Henry Czerny is currently playing a sleazy corporate executive/asshole rich patriarch in ABC’s prime-time soap REVENGE. Madeline Stowe is also in it (and awesome) as Czerny’s wife, so if you’ve been in the mood for a trip down memory lane, check it out.
Dunno about ‘ghost protocol’ and its veracity in re actual spycraft, but John Le Carre created the term ‘honey trap’ out of whole cloth and it’s entered the spook lexicon as a working term of art. See this article from March 2010:
http://www.foreignpolicy.com/articles/2010/03/12/the_history_of_the_honey_trap
“So is “ghost protocol,” like, an actual THING in intelligence ops?”
No.
How much of the film do you figure was shot in the 1.44:1 IMAX format, Glenn? I’m seeing it tomorrow (mostly for Bird’s direction and, well, that Dark Knight Rises prologue that precedes it).

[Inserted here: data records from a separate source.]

O 5.259 16.246 20.703
O -10.014 10.519 20.819
O -5.755 16.237 20.751
O -1.311 18.173 20.848
Si -1.669 19.934 20.851
O 2.648 4.653 21.018
O -3.303 9.01 20.961
O 2.677 15.649 21.032
O 7.737 8.952 21.11
Si -4.442 15.505 21.264
Si 6.496 15.46 21.353
Si -1.59 11.543 21.749
O 0.951 2.825 21.782
O -1.174 9.937 21.799
O 1.005 13.796 21.79
O -3.424 16.679 21.786
O -3.207 11.506 21.855
Si 9.384 11.556 21.883
O 9.836 9.942 22.034
O 3.149 10.438 21.976
O 7.77 11.468 21.988
O -7.729 10.578 22.059
O -3.667 5.502 22.221
Si -3.72 9.985 22.218
O 5.875 14.265 22.239
O -5.311 9.89 22.349
O 5.609 9.865 22.276
Si 7.189 9.977 22.31
Si -2.057 17.321 22.258
O -4.899 14.46 22.381
O -0.969 12.469 22.911
O -0.974 1.522 22.979
Si 4.366 10.618 22.989
O -1.203 16.233 23.032
Si -6.491 10.707 23.066
Si 0.458 2.272 23.203
Si 0.411 13.263 23.181
O -2.06 18.588 23.186
O 4.843 12.119 23.303
O -5.943 12.206 23.345
O -1.436 4.944 23.413
O -2.162 7.38 23.388
Si -2.769 5.875 23.509
Si 5.294 13.636 23.586
O -3.109 9.718 23.703
Si -5.56 13.737 23.653
O 7.7 9.659 23.83
O -9.616 12.233 24.044
O 1.377 12.313 24.061
O 0.257 14.538 24.144
O 0.462 3.496 24.23
O -6.95 14.413 24.191
O 3.952 14.38 24.157
O 0.867 6.017 24.286
O 0.951 17.058 24.255
Si -2.102 8.646 24.396
O 3.941 9.938 24.373
Si -0.279 16.017 24.361
Si -2.195 19.631 24.419
Si -0.274 4.89 24.506
O -6.993 10.062 24.451
O 3.113 7.399 24.723
O 6.439 13.771 24.733
O -4.438 13.966 24.811
O 3.187 18.486 24.754
O -3.516 5.631 24.888
O -0.674 9.155 24.868
O -0.844 20.169 24.995
Si 3.948 8.649 25.332
Si 2.002 6.401 25.367
O 5.504 8.168 25.402
Si -6.974 8.742 25.383
Si 2.081 17.457 25.356
O -5.414 8.333 25.479
O -2.965 18.736 25.588
Si 1.246 1.312 25.675
Si 3.508 3.584 25.709
Si 1.216 12.352 25.684
Si 3.481 14.589 25.687
O -2.827 8.161 25.793
O -1.004 16.027 25.831
O 2.814 16.055 25.837
O 2.765 5.007 25.857
O -0.827 4.901 26.046
O -0.171 1.857 26.224
O -0.209 12.924 26.192
O -8.556 13.401 26.231
O 2.359 13.485 26.241
O -9.442 10.844 26.276
O 1.564 10.899 26.268
Si 6.352 13.862 26.355
Si -4.579 14.032 26.429
Si 6.679 8.109 26.462
O 1.289 7.158 26.595
Si -4.24 8.269 26.557
O 4.759 14.203 26.639
O 1.307 18.191 26.568
O -6.189 14.311 26.679
Si 6.416 6.373 9.218
O 2.705 5.616 9.517
O 1.301 7.943 9.719
Si 0.535 2.333 9.782
Si 10.169 8.063 9.845
Si 5.2 0.425 9.85
O 0.085 3.875 10.098
O 4.835 4.136 10.516
O 9.773 6.587 10.47
O 5.331 9.516 10.646
O 9.701 9.351 10.731
O 6.404 6.693 10.789
O 0.287 1.311 11.006
Si 9.957 5.048 11.047
O 8.123 1.176 11.14
O 4.861 1.437 11.056
Ce 6.498 2.785 11.316
Si 9.495 0.362 11.407
O 8.51 4.61 11.629
Si 4.743 9.334 12.147
O 0.542 5.123 12.26
O 4.362 7.741 12.349
O 3.34 10.125 12.486
Ce 7.015 5.964 12.679
O 9.628 0.15 13.027
O 6.513 3.657 13.25
O 5.883 9.757 13.175
Si 1.048 5.466 13.725
O 2.363 6.495 13.661
Si 3.971 6.881 13.66
O 2.149 1.771 13.781
O 4.936 5.613 13.754
Si 2.787 0.257 13.866
O 7.451 7.509 13.953
O 1.513 9.86 14.404
O 10.461 6.383 14.508
O 1.508 4.16 14.561
Hf 6.476 9.052 14.921
O 3.967 0.332 14.96
O 4.206 7.865 14.951
Ce 9.835 0.201 15.051
Si 2.186 2.78 15.061
O 7.818 10.458 15.281
Ce 5.817 4.17 15.477
O 7.812 5.091 15.54
Ce 1.496 7.934 15.547
O 3.671 2.927 15.696
O 10.014 8.699 15.915
Zr 8.941 6.597 16.131
O 1.188 2.06 16.214
O 7.419 8.018 16.46
O 6.175 2.279 16.61
O 5.243 5.813 16.63
Hf 4.58 1.07 16.703
O 2.568 6.408 16.67
O 5.369 9.46 16.718
O 2.596 9.115 17.023
O 10.457 5.761 17.098
Hf 4.325 7.498 17.054
Si 1.474 1.987 17.883
O 3.042 1.479 17.966
Ce 7.238 9.251 18.302
O 8.413 0.657 18.351
Hf 1.556 5.763 18.359
O 8.467 7.052 18.409
O 0.715 0.615 18.487
O 0.877 3.406 18.457
O 5.635 0.706 18.563
O 8.398 4.03 18.62
O 5.793 7.442 18.631
O 5.863 4 18.726
O 0.635 7.676 18.655
Zr 7.142 2.31 18.823
O 3.159 7.436 18.911
Hf 1.858 9.228 18.91
Hf 7.144 5.636 19.11
O 3.118 4.861 19.219
O 8.671 9.192 20.032
Hf 9.763 0.549 20.103
Hf 9.892 3.826 20.109
Hf 9.682 7.405 20.101
Hf 4.487 0.73 20.247
Hf 4.45 3.929 20.187
O 3.375 9.547 20.158
O 8.56 2.207 20.334
O 0.554 5.655 20.331
Hf 4.638 7.751 20.251
O 3.384 2.284 20.45
O 5.973 2.236 20.62
O 8.461 5.748 20.581
O 5.642 5.833 20.631
O 5.882 9.291 20.596
O 0.623 9.359 20.61
O 0.491 2.198 20.702
O 4.694 0.52 22.282
O 9.944 0.517 22.277
O 4.694 4.024 22.284
O 9.945 4.018 22.274
O 4.693 7.52 22.284
O 9.943 7.517 22.274
O 1.974 0.516 22.481
O 7.223 0.516 22.468
O 1.975 4.015 22.478
O 7.224 4.016 22.469
O 1.974 7.518 22.479
O 7.22 7.514 22.476
Hf 0.861 2.266 22.763
Hf 6.109 2.266 22.759
Hf 0.861 5.766 22.759
Hf 6.106 5.764 22.767
Hf 0.86 9.266 22.762
Hf 6.108 9.266 22.762
Hf 3.448 0.516 23.869
Hf 8.694 0.514 23.86
Hf 3.446 4.016 23.87
Hf 8.697 4.014 23.859
Hf 3.446 7.516 23.871
Hf 8.697 7.513 23.86
O 4.744 2.27 24.236
O 9.992 2.269 24.234
O 4.743 5.767 24.246
O 9.992 5.764 24.231
O 4.745 9.269 24.24
O 9.993 9.263 24.234
O 2.301 2.267 24.295
O 7.55 2.264 24.283
O 2.3 5.767 24.29
O 7.551 5.762 24.288
O 2.302 9.267 24.294
O 7.552 9.267 24.283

@ JC: THe publicity materials say about 30 minutes, and I’d say that’s right.
Thanks a bunch for the quick response. 🙂
Being one of the less sophisticated participants here, I haven’t missed an episode of REVENGE yet. It wasn’t very good the first few weeks, but I like Stowe, and it was a decent timekiller. Lately it’s actually gotten kinda good, with some fun, outlandish twists.
I regret I haven’t seen yet any of Bird’s films as director (nor any other Pixar film, for that matter… it’s not a matter of avoidance like superhero movies, but of forgetfulness), but he may well be another of the unsung geniuses behind ‘The Simpsons’ when ‘The Simpsons’ were still great (I stopped watching around the 13th season, and things had been downhill for a while). It’s easy enough to focus on the screenwriting, but when you consider the important though subtle part played by framing and comic timing, and then listen in the DVD commentaries to all the decisions and ideas in those departments coming from Bird, and you notice that he left during the 9th season and you proceed to analyze and compare the framing and comic timing of the episodes afterwards… we-el, it’s not exactly a clear-cut case of autherism, but one starts to wonder if the change of show-runners was really the principal reason behind the fall from grace.
If you see only one superhero (or Pixar) movie, see ‘The Incredibles’. I admit that’s the sort of hyperbole you’d expect to find on a poster, but it’s close enough to the truth.